The Forger | Granta

  • Published: 07/01/2008
  • ISBN: 9781862079878
  • 131x20mm
  • 200 pages

The Forger

Cioma Schonhaus

Translated by Alan J. Bance

In wartime Berlin, Cioma Schonhaus discovered a way of turning his talent for graphic design to good use: he forged documents which helped save hundreds of Jewish lives. His first challenge involved painstakingly recreating each of the twelve long and twenty-four short feathers on the German Imperial Eagle so that a pass stood up to scrutiny by Nazi officials. Many more forged documents were to follow, as the twenty-year-old Schonhaus attempted to stay one step ahead of the authorities. Schonhaus is breathtakingly bold – he gets himself arrested for wandering onto a military airfield and manages to talk his way out; he makes a complaint about the drunken behaviour of a policeman harassing Jewish diners in a restaurant; he goes cycling with a girlfriend in the countryside at a time when Jews were subject to curfew and banned from riding bicycles. On his final 1000-mile flight from Germany, he is forced to abandon his plan to jump on a goods train bound for Switzerland and is left with the option of swimming across the Lake Constance or cycling all the way … As those around him are one by one deported to the concentration camps, his is an astonishing story of survival.

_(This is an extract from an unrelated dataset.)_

"spin_orbit_coupling_included": false, "bare_ionisation_energy_eV": 6.41, "bare_electron_affinity_eV": 0.62}, "fit": "10 cells of BN(100) on 4 of SnF₄(001), with [02-1] along [100], in 66.1 Å² and 260 atoms; the film is strained by +0.7% and +0.7% in the plane and −0.3% along its normal", "values": {"valence_offset_eV": 2.6, "conduction_offset_eV": 2.84, "work_of_separation_J_per_m2": 1.36, "shortest_distance_across_A": 1.31, "interface_dipole_eV": -3.49, "alignment": "staggered (type II), with the lower conduction edge in SnF₄ and the higher valence edge in BN"}, "standard_errors": {}, "definitions": {"valence_offset_eV": "The film's valence edge less the substrate's.", "conduction_offset_eV": "The film's conduction edge less the substrate's.", "work_of_separation_J_per_m2": "The energy to part the interface into two relaxed slabs, with the film still strained.", "shortest_distance_across_A": "The shortest distance between an atom of the substrate and one of the film.", "interface_dipole_eV": "How far joining raises the film's levels against the substrate's, from where a common vacuum level puts them."}, "search": ["the learned potential PET-MAD, with D3's dispersion, relaxed 32 placings of 2 pairs of endings, and has a work of separation of 1.57 J/m² for this one", "SnF₄ ends, before relaxing and in one cell of its face, in F, SnF₂ at 1.9 Å", "BN(100) is made neutral by a partly filled outer plane, and ends, before relaxing and in 2 cells of its face, in B, N₂ at 0.9 Å, B₂ at 1.8 Å, N₂ at 2.7 Å"], "other_endings": [], "bonding": "shortest distance across 1.31 Å (B–F, the film's atom first); contacts within 1.17 times their covalent radii and 0.7 Å of both atoms' shortest: B–F 6.1 per nm² at 1.31–1.32 Å", "structure": {"cell_A": [[8.129, 0.0, 0.0], [0.0, 8.129, 0.0], [0.0, 0.0, 50.4]], "symbols": "F Sn F F F F Sn F F F F Sn F F F F Sn F F F F Sn F F F F Sn F F F F Sn F F F F Sn F F F F Sn F F F F Sn F F F F Sn F F F F Sn F F F F Sn F F F F Sn F F F F Sn F F F F Sn F F F F Sn F F F F Sn F F F F Sn F F F F Sn F F F B N N B B N N B B N N B B N N B B N N B B N N B B N N B B N N B B N N B B N N B B N N B B N N B B N N B B N N B B N N B B N N B B N N B B N N B B N N B B N N B B N N B B N N B B N N B B N N B B N N B B N N B B N N B B N N B B N N B B N N B B N N B B N N B B N N B B N N B B N N B B N N B B N N B B N N B B N N B B N N B", "substrate_atoms": 100, "positions_from_the_learned_potential_A": [[8.12, 0.0, 7.7], [8.13, 8.13, 9.58], [8.13, 2.03, 9.56], [2.03, 8.13, 9.56], [4.06, 4.07, 11.47], [2.03, 2.03, 11.6], [2.03, 2.03, 13.49], [2.03, 0.0, 13.49], [0.0, 2.03, 13.49], [2.03, 2.03, 15.39], [0.0, 0.0, 15.39], [0.0, 0.0, 17.29], [0.0, 2.03, 17.29], [2.03, 0.0, 17.29], [4.06, 4.06, 19.19], [2.03, 2.03, 19.2], [2.03, 2.03, 21.1], [2.03, 0.0, 21.1], [0.0, 2.03, 21.1], [2.05, 2.02, 22.99], [8.11, 0.06, 22.83], [0.03, 7.35, 24.59], [7.94, 1.41, 25.23], [2.12, 0.12, 25.1], [2.95, 3.97, 27.67], [8.12, 4.07, 7.7], [8.13, 4.06, 9.58], [8.13, 6.09, 9.56], [2.03, 4.06, 9.56], [4.06, 0.0, 11.47], [2.03, 6.1, 11.6], [2.03, 6.1, 13.49], [2.03, 4.06, 13.49], [0.0, 6.1, 13.49], [2.03, 6.1, 15.39], [0.0, 4.06, 15.39], [0.0, 4.06, 17.29], [0.0, 6.1, 17.29], [2.03, 4.06, 17.29], [4.06, 8.13, 19.19], [2.03, 6.1, 19.2], [2.03, 6.1, 21.1], [2.03, 4.06, 21.1], [0.0, 6.1, 21.1], [1.97, 6.16, 23.01], [0.03, 4.12, 23.43], [8.13, 3.35, 25.19], [0.15, 4.79, 26.45], [1.94, 3.16, 25.35], [4.35, 0.13, 27.63], [4.05, 0.0, 7.7], [4.06, 8.13, 9.58], [4.06, 2.03, 9.56], [6.09, 8.13, 9.56], [8.13, 4.07, 11.47], [6.1, 2.03, 11.6], [6.1, 2.03, 13.49], [6.1, 0.0, 13.49], [4.06, 2.03, 13.49], [6.1, 2.03, 15.39], [4.06, 0.0, 15.39], [4.06, 0.0, 17.29], [4.06, 2.03, 17.29], [6.1, 0.0, 17.29], [8.13, 4.06, 19.19], [6.1, 2.03, 19.2], [6.1, 2.03, 21.1], [6.1, 0.0, 21.1], [4.06, 2.03, 21.1], [6.08, 2.05, 23.0], [4.09, 8.07, 22.91], [4.04, 8.06, 24.8], [4.24, 1.79, 25.36], [5.93, 7.81, 25.21], [7.81, 2.34, 27.66], [4.05, 4.07, 7.7], [4.06, 4.06, 9.58], [4.06, 6.09, 9.56], [6.09, 4.06, 9.56], [8.13, 0.0, 11.47], [6.1, 6.1, 11.6], [6.1, 6.1, 13.49], [6.1, 4.06, 13.49], [4.06, 6.1, 13.49], [6.1, 6.1, 15.39], [4.06, 4.06, 15.39], [4.06, 4.06, 17.29], [4.06, 6.1, 17.29], [6.1, 4.06, 17.29], [8.13, 8.13, 19.19], [6.1, 6.1, 19.2], [6.1, 6.1, 21.1], [6.1, 4.06, 21.1], [4.06, 6.1, 21.1], [6.14, 6.11, 23.01], [4.04, 4.09, 22.99], [4.02, 3.98, 24.96], [3.8, 6.24, 25.45], [6.18, 3.55, 25.42], [1.28, 7.29, 27.65], [2.01, 1.22, 42.7], [0.79, 5.67, 42.33], [1.61, 0.01, 42.33], [2.01, 5.28, 41.43], [2.82, 7.72, 41.43], [2.4, 6.5, 40.52], [8.12, 7.31, 40.52], [2.01, 1.21, 39.62], [1.2, 6.9, 39.61], [0.79, 5.68, 38.73], [1.6, 8.12, 38.73], [2.01, 5.28, 37.83], [2.82, 7.72, 37.83], [2.42, 6.5, 36.93], [8.11, 7.31, 36.93], [2.01, 1.21, 36.03], [1.2, 6.9, 36.03], [0.79, 5.68, 35.13], [1.6, 8.12, 35.13], [0.38, 0.4, 34.23], [2.82, 7.72, 34.23], [2.42, 6.5, 33.33], [8.11, 7.31, 33.33], [2.01, 1.21, 32.43], [1.2, 6.91, 32.42], [0.78, 5.67, 31.54], [1.6, 0.01, 31.55], [0.38, 0.41, 30.61], [2.81, 7.72, 30.6], [2.3, 6.53, 29.76], [0.04, 7.29, 29.77], [1.2, 7.01, 28.94], [3.63, 6.09, 42.7], [2.41, 2.42, 42.33], [3.23, 4.89, 42.33], [3.63, 2.03, 41.43], [4.45, 4.47, 41.43], [4.03, 3.25, 40.52], [1.62, 4.05, 40.52], [3.64, 6.09, 39.62], [2.82, 3.65, 39.61], [2.42, 2.43, 38.73], [3.23, 4.87, 38.73], [3.64, 2.03, 37.83], [4.45, 4.46, 37.83], [4.04, 3.25, 36.93], [1.6, 4.06, 36.93], [3.64, 6.09, 36.03], [2.82, 3.65, 36.03], [2.42, 2.43, 35.13], [3.23, 4.87, 35.13], [2.01, 5.28, 34.23], [4.45, 4.46, 34.23], [4.04, 3.25, 33.33], [1.6, 4.06, 33.33], [3.63, 6.09, 32.43], [2.82, 3.65, 32.42], [2.41, 2.41, 31.55], [3.23, 4.89, 31.55], [2.0, 5.28, 30.58], [4.42, 4.44, 30.62], [3.98, 3.25, 29.78], [1.7, 4.02, 29.78], [2.86, 3.72, 28.97], [6.89, 7.72, 42.7], [5.66, 4.05, 42.33], [6.48, 6.51, 42.33], [6.89, 3.65, 41.43], [7.7, 6.09, 41.43], [7.28, 4.88, 40.52], [4.87, 5.68, 40.52], [6.89, 7.72, 39.62], [6.07, 5.28, 39.61], [5.67, 4.06, 38.73], [6.48, 6.5, 38.73], [6.89, 3.65, 37.83], [7.7, 6.09, 37.83], [7.29, 4.87, 36.93], [4.85, 5.68, 36.93], [6.89, 7.72, 36.03], [6.07, 5.28, 36.03], [5.67, 4.06, 35.13], [6.48, 6.5, 35.13], [5.26, 6.9, 34.23], [7.7, 6.09, 34.23], [7.29, 4.87, 33.33], [4.85, 5.68, 33.33], [6.89, 7.72, 32.43], [6.08, 5.28, 32.42], [5.66, 4.04, 31.54], [6.48, 6.52, 31.54], [5.25, 6.93, 30.61], [7.73, 6.12, 30.61], [7.28, 4.87, 29.73], [4.86, 5.67, 29.72], [6.07, 5.27, 29.33], [0.38, 4.47, 42.7], [7.29, 0.8, 42.33], [8.11, 3.26, 42.33], [0.38, 0.4, 41.43], [1.2, 2.84, 41.43], [0.78, 1.62, 40.52], [6.49, 2.43, 40.52], [0.38, 4.46, 39.62], [7.7, 2.03, 39.61], [7.29, 0.81, 38.73], [8.11, 3.25, 38.73], [0.38, 0.4, 37.83], [1.2, 2.84, 37.83], [0.79, 1.62, 36.93], [6.48, 2.43, 36.93], [0.38, 4.46, 36.03], [7.7, 2.03, 36.03], [7.29, 0.81, 35.13], [8.11, 3.25, 35.13], [6.89, 3.65, 34.23], [1.2, 2.84, 34.23], [0.79, 1.62, 33.33], [6.48, 2.43, 33.33], [0.39, 4.47, 32.43], [7.7, 2.02, 32.42], [7.28, 0.79, 31.55], [8.11, 3.26, 31.55], [6.9, 3.62, 30.62], [1.21, 2.84, 30.6], [0.72, 1.64, 29.78], [6.56, 2.4, 29.77], [7.74, 2.1, 28.97], [5.26, 2.84, 42.7], [4.04, 7.3, 42.33], [4.86, 1.63, 42.33], [5.26, 6.9, 41.43], [6.07, 1.21, 41.43], [5.65, 8.13, 40.52], [3.24, 0.8, 40.52], [5.26, 2.84, 39.62], [4.45, 0.4, 39.61], [4.04, 7.31, 38.73], [4.85, 1.62, 38.73], [5.26, 6.9, 37.83], [6.07, 1.21, 37.83], [5.67, 8.12, 36.93], [3.23, 0.81, 36.93], [5.26, 2.84, 36.03], [4.45, 0.4, 36.03], [4.04, 7.31, 35.13], [4.85, 1.62, 35.13], [3.64, 2.03, 34.23], [6.07, 1.21, 34.23], [5.67, 8.12, 33.33], [3.23, 0.81, 33.33], [5.26, 2.84, 32.43], [4.45, 0.4, 32.42], [4.03, 7.29, 31.55], [4.86, 1.63, 31.55], [3.63, 2.02, 30.61], [6.07, 1.21, 30.6], [5.58, 0.02, 29.76], [3.3, 0.78, 29.77], [4.41, 0.33, 28.95]], "relaxed_positions_A": [[8.12, 0.0, 7.7], [8.13, 8.13, 9.58], [8.13, 2.03, 9.56], [2.03, 8.13, 9.56], [4.06, 4.07, 11.47], [2.03, 2.03, 11.6], [2.03, 2.03, 13.49], [2.03, 0.0, 13.49], [0.0, 2.03, 13.49], [2.03, 2.03, 15.39], [0.0, 0.0, 15.39], [0.0, 0.0, 17.29], [0.0, 2.03, 17.29], [2.03, 0.0, 17.29], [4.06, 4.06, 19.19], [2.03, 2.03, 19.2], [2.03, 2.03, 21.1], [2.03, 0.0, 21.1], [0.0, 2.03, 21.1], [2.02, 2.02, 22.99], [8.13, 0.04, 22.84], [-0.01, 7.53, 24.68], [8.23, 1.61, 25.15], [2.12, 0.11, 25.01], [2.85, 3.61, 27.63], [8.12, 4.07, 7.7], [8.13, 4.06, 9.58], [8.13, 6.09, 9.56], [2.03, 4.06, 9.56], [4.06, 0.0, 11.47], [2.03, 6.1, 11.6], [2.03, 6.1, 13.49], [2.03, 4.06, 13.49], [0.0, 6.1, 13.49], [2.03, 6.1, 15.39], [0.0, 4.06, 15.39], [0.0, 4.06, 17.29], [0.0, 6.1, 17.29], [2.03, 4.06, 17.29], [4.06, 8.13, 19.19], [2.03, 6.1, 19.2], [2.03, 6.1, 21.1], [2.03, 4.06, 21.1], [0.0, 6.1, 21.1], [2.03, 6.09, 23.01], [-0.08, 4.2, 23.15], [8.11, 3.54, 24.94], [-0.03, 4.53, 26.59], [1.92, 3.8, 24.97], [4.65, 1.03, 27.73], [4.05, 0.0, 7.7], [4.06, 8.13, 9.58], [4.06, 2.03, 9.56], [6.09, 8.13, 9.56], [8.13, 4.07, 11.47], [6.1, 2.03, 11.6], [6.1, 2.03, 13.49], [6.1, 0.0, 13.49], [4.06, 2.03, 13.49], [6.1, 2.03, 15.39], [4.06, 0.0, 15.39], [4.06, 0.0, 17.29], [4.06, 2.03, 17.29], [6.1, 0.0, 17.29], [8.13, 4.06, 19.19], [6.1, 2.03, 19.2], [6.1, 2.03, 21.1], [6.1, 0.0, 21.1], [4.06, 2.03, 21.1], [6.13, 2.04, 22.99], [4.08, 8.06, 23.04], [4.08, 8.42, 24.9], [3.96, 2.19, 25.3], [6.03, 8.42, 25.06], [7.61, 1.87, 27.67], [4.05, 4.07, 7.7], [4.06, 4.06, 9.58], [4.06, 6.09, 9.56], [6.09, 4.06, 9.56], [8.13, 0.0, 11.47], [6.1, 6.1, 11.6], [6.1, 6.1, 13.49], [6.1, 4.06, 13.49], [4.06, 6.1, 13.49], [6.1, 6.1, 15.39], [4.06, 4.06, 15.39], [4.06, 4.06, 17.29], [4.06, 6.1, 17.29], [6.1, 4.06, 17.29], [8.13, 8.13, 19.19], [6.1, 6.1, 19.2], [6.1, 6.1, 21.1], [6.1, 4.06, 21.1], [4.06, 6.1, 21.1], [6.09, 6.12, 23.01], [4.08, 3.94, 22.89], [4.07, 4.42, 24.78], [4.11, 7.03, 26.23], [6.16, 3.55, 25.13], [1.25, 7.22, 27.64], [2.02, 1.29, 42.75], [0.8, 5.75, 42.37], [1.62, 0.08, 42.37], [2.02, 5.35, 41.47], [2.83, 7.79, 41.47], [2.41, 6.58, 40.56], [8.13, 7.38, 40.56], [2.02, 1.29, 39.66], [1.21, 6.98, 39.66], [0.8, 5.76, 38.77], [1.61, 8.2, 38.77], [2.02, 5.35, 37.87], [2.83, 7.79, 37.87], [2.43, 6.57, 36.97], [8.12, 7.38, 36.97], [2.02, 1.29, 36.07], [1.21, 6.98, 36.07], [0.8, 5.76, 35.17], [1.61, 8.2, 35.17], [0.39, 0.47, 34.27], [2.83, 7.79, 34.27], [2.43, 6.57, 33.37], [8.12, 7.38, 33.37], [2.02, 1.28, 32.47], [1.21, 6.98, 32.47], [0.8, 5.74, 31.58], [1.62, 0.08, 31.58], [0.4, 0.49, 30.65], [2.83, 7.8, 30.63], [2.28, 6.61, 29.79], [0.06, 7.36, 29.8], [1.2, 7.04, 28.93], [3.64, 6.17, 42.75], [2.42, 2.5, 42.37], [3.24, 4.96, 42.37], [3.65, 2.1, 41.47], [4.46, 4.54, 41.47], [4.04, 3.32, 40.56], [1.63, 4.13, 40.56], [3.65, 6.16, 39.66], [2.83, 3.73, 39.66], [2.43, 2.51, 38.77], [3.24, 4.95, 38.77], [3.65, 2.1, 37.87], [4.46, 4.54, 37.87], [4.05, 3.32, 36.97], [1.61, 4.13, 36.97], [3.65, 6.16, 36.07], [2.83, 3.73, 36.07], [2.43, 2.51, 35.17], [3.24, 4.95, 35.17], [2.02, 5.35, 34.27], [4.46, 4.54, 34.27], [4.05, 3.32, 33.37], [1.61, 4.13, 33.37], [3.65, 6.16, 32.47], [2.83, 3.72, 32.47], [2.42, 2.48, 31.58], [3.25, 4.96, 31.58], [2.02, 5.35, 30.63], [4.44, 4.53, 30.66], [3.98, 3.34, 29.81], [1.75, 4.08, 29.8], [2.85, 3.68, 28.94], [6.9, 7.79, 42.75],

This is so remarkable a story of survival - with its almost apologetic air of fairy tale - that the sceptical might wonder at its authenticity ... The writing says otherwise: it has the understated, random improbability of truth

Guardian

Now in his eighties, Schonhaus recalls his adventures with gusto ... honest and thoughtful ... a real page-turner

BBC History Magazine

The Author

Cioma Schonhaus was born in Berlin in 1922 to Russian immigrant parents. He studied graphic design and did numerous jobs in the early years of the Second World War. From 1942-3 he remained in Berlin illegally, forging documents for other Jews. While on the Gestapo’s wanted list, he escaped armed with papers he’d made himself by cycling into Switzerland, where he still lives today.